Dedication date: September 14, 2001
Materials & Techniques: Granite
Sponsor: The monument was funded by a grant from the State of North Carolina to the Freedmen's Remembrance Committee.
Unveiling & Dedication: Roanoke Island descendents of colony members assisted in the 2001 dedication.
Post dedication use: The National Park Service planned a ceremony for May 18, 2013 to commemorate the 150th anniversary of the founding of the colony. The event was scheduled to begin at the Dare County Old Swimming Hole Park on Airport Road in Manteo and proceed to the Fort Raleigh National Historic Site. The Old Swimming Hole Park is in close proximity to the property where the Freedmen's Colony was located on the island. Speakers were scheduled to include county officials, including Virginia Tillett, a descendent of the colony.
Subject notes: The Freedmen's Colony of 1863-1867 was established on Roanoke Island by military order of the U.S. government which had taken possession of the island under the Union Army. The Freedmen's Colony was part of a larger effort by the federal government under the Freedmen's Bureau Bill enacted in 1865 during the Lincoln administration to assist slaves and refugees. The Bureau was dissolved shortly after during the Grant administration. While in existence, the colony served as a safe harbor for escaped slaves on the way to freedom as well as for free Blacks, and it became a model for the development of similar colonies in the South. The Union supplied the colony with provisions but ultimately abandoned the colony and support in 1867 following the war and returned land to original landowners.

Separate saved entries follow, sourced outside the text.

Relaxed structures: Fm-3m Pt(111) on R-3 Te4O9(0001)

12 cells of Pt(111) on 1 of Te4O9(0001), with [11-2] along [11-20]; the film is strained by −3.5% and −3.5% in the plane and +4.9% along its normal. The learned potential PET-MAD placed the film on the substrate, for up to three pairs of terminations. DFT then relaxed up to 6 Å on each side of the interface, with the rest of the substrate held and the rest of the film rigid, and the same atoms of each slab alone.

The interface (O72Pt72Te32), relaxed in r2SCAN+rVV10:
176
Lattice="9.2981 0 0 -4.649 8.0524 0 0 0 44.8" pbc="T T F"
O 1.53 0.21 6.527
O 8.354 1.224 6.531
O 4.066 6.623 6.529
Te 3.478 0.423 6.804
Te 7.194 2.804 6.807
Te 3.279 4.831 6.805
O -0.548 3.93 6.935
O 1.523 5.611 6.931
O -0.976 6.564 6.934
O 5.541 0.715 7.32
O 2.498 2.897 7.315
O 5.911 4.444 7.32
Te 0.001 0.003 7.65
Te 0.001 5.372 8.141
O 3.242 0.77 8.664
O 7.009 2.426 8.668
O 3.695 4.864 8.664
O 0.484 1.473 8.854
O -3.614 6.903 8.852
O 3.138 7.741 8.858
Te 6.106 0.572 9.136
Te 2.091 2.484 9.134
Te 5.755 5.006 9.137
O 0.901 4.12 9.272
O -1.53 5.22 9.275
O 0.635 6.774 9.276
O 4.01 1.288 11.42
O 6.178 2.829 11.42
O 3.759 3.936 11.42
Te -1.124 3.078 11.587
Te 2.545 5.54 11.587
Te -1.421 7.487 11.587
O 1.516 0.257 11.792
O 8.317 1.185 11.792
O 4.113 6.611 11.792
O 0.93 3.285 12.09
O -2.269 5.605 12.09
O 1.339 7.215 12.09
Te 4.649 2.684 12.537
Te 0 0 12.974
O -1.339 3.522 13.42
O 2.269 5.132 13.42
O -0.93 7.451 13.42
O 5.63 1.499 13.718
O 3.132 2.427 13.718
O 5.185 4.126 13.718
Te 1.421 3.25 13.924
Te -2.545 5.197 13.924
Te 1.124 7.658 13.924
O 0.639 1.396 14.09
O -3.759 6.801 14.09
O 3.12 7.908 14.09
O -0.639 3.972 16.233
O 1.529 5.513 16.233
O -0.89 6.62 16.233
Te 2.545 0.172 16.399
Te 7.877 2.118 16.399
Te 3.525 5.762 16.399
O 4.113 1.242 16.605
O 6.165 2.941 16.605
O 3.668 3.869 16.605
O 7.029 0.236 16.903
O 1.339 1.847 16.903
O 5.579 5.969 16.903
Te 0 5.368 17.349
Te 4.649 2.684 17.786
O -0.93 2.083 18.233
O 3.31 6.206 18.233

The inscription on the front face refers to the National Underground Railroad Network to Freedom. This program was created by the federal National Underground Railroad Network to Freedom Act in July 1998 to provide education, interpretive programs, and resources for preservation of history and sites that became part of the Underground Railroad and the slavery resistance effort.
Location: The monument stands outside the National Park Service's visitor center at Fort Raleigh Historic Site on the north end of Roanoke Island.
Landscape: The monument sits within the brick paving of the plaza, and the plaza is surrounded by a shady, wooded area.